Power Management improvements

Summary

Improve the current state of power management, especially in regard to userland.

Owner

  • Phil Knirsch (Lead, tuned, documentation)
  • Jiri Skala (BLTK packager)

Current status

  • Targeted release: [Fedora 11]
  • Last updated: (12/12/08)
  • Percentage of completion: 0%

Detailed Description

Power management and power saving in Fedora has been a topic is special areas over the last few releases. Using powertop especially for Fedora 9 quite a few improvements were already done, but there is still lots of things that haven't been touched in regard to power saving.

Benefit to Fedora

Simple: On average use less power for turned on machines while not affecting user experience (a lot ;)).

Scope

  • Review and fix behaviour of typical applications in a full installed Fedora in regard to:
    • CPU wakeups
    • Disk IO
    • Network IO
  • Add a workload measurement package to Fedora (BLTK adapted to Fedora use case)
  • Enable relatime for filesystem by default during installation
  • Write a monitoring and tuning daemon that adapts system settings to the current use
  • Review services and make a framework that will allow services to start depending on installed hardware or software
  • Provide scripts and documentation to perform an individual review of a system and tips & tricks on how to improve it

Test Plan

  1. Run Fedora 10 and, measure the the power usage for 1 day
  2. Run Fedora 11 on the same hardware and compare the power usage over 1 day with Fedora 10

User Experience

As power saving is not really visible without a measuring it the effects will not be directly visible.

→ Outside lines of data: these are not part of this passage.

Calculated properties

1. hexagonal Fe₂MoO₆ (iron molybdenum oxide) (P6₃/m): r2SCAN+U compression modulus 98 GPa
2. tetragonal Na₄CdO₃ (sodium cadmium oxide) (I-4m2): r2SCAN+rVV10 compression modulus 59 GPa
3. Ti2VO6 (P21/c): r2SCAN+U compression modulus 224 GPa
4. MnZrN2 (P3m1): r2SCAN compression modulus 177 GPa
5. CdIn2GeAs4 (P-42m): r2SCAN+rVV10 compression modulus 61 GPa
6. orthorhombic Ti₅VCrSb (titanium vanadium chromium antimonide) (Pmm2): r2SCAN compression modulus 110 GPa
7. monoclinic LiGd₄H₃Br₈ (Pm): r2SCAN compression modulus 27 GPa
8. triclinic zinc thiogallate (ZnGa₂S₄) (P-1): r2SCAN compression modulus 46 GPa
9. rhombohedral intermetallic Ti₂W₅Fe₆ (R-3m): r2SCAN compression modulus 208 GPa
10. Na2CrMoO4 (P2/m): r2SCAN+U compression modulus 123 GPa
11. orthorhombic Co₃Ga₂Ge (cobalt gallium germanide) (Cmmm): r2SCAN compression modulus 186 GPa
12. orthorhombic CoScO₃ (cobalt scandium oxide) (Pnma): r2SCAN compression modulus 239 GPa
13. TiMnSi (Pnma): r2SCAN compression modulus 130 GPa
14. hexagonal PtHf₄N₃ (platinum hafnium nitride) (P6₃/mmc): PBEsol compression modulus 241 GPa
15. monoclinic FeCrMoO₆ (iron chromium molybdenum oxide) (P2₁/c): r2SCAN+U compression modulus 175 GPa
16. monoclinic Sc₂VN₃ (scandium vanadium nitride) (C2/m): r2SCAN compression modulus 224 GPa
17. orthorhombic Th₄FeCoC₄H₂ (Pmmm): r2SCAN compression modulus 142 GPa
18. orthorhombic intermetallic NbCrSn₄ (F222): r2SCAN compression modulus 78 GPa
19. rhombohedral Y₃Ni₂Al₃O₁₂ (yttrium nickel aluminum oxide) (R-3): r2SCAN compression modulus 177 GPa
20. Fe2Ir3B (P63/mmc): r2SCAN compression modulus 267 GPa
21. monoclinic NaSrCd₂GeBi (P2₁/m): r2SCAN+rVV10 compression modulus 41 GPa
22. monoclinic Cu₃O₄ (copper oxide) (P2₁/c): r2SCAN compression modulus 103 GPa
23. Mg3WN4 (Pmn21): r2SCAN compression modulus 130 GPa
24. orthorhombic TiCrB₂ (titanium chromium boride) (Pmc2₁): r2SCAN compression modulus 260 GPa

So in order to really see the effect you'll either need a laptop and run that on battery power or a wattmeter that is hooked between your system and the power line.


Dependencies

Anaconda changes (for relatime) Fixes need to get included to have an effect (really ;)).

Contingency Plan

Make sure none of the more aggressive power saving features breaks on common hardware and back it out it case it does.

Documentation

TBW

Release Notes

Users of Fedora 11 should be able to see some reduction in power usage of their systems.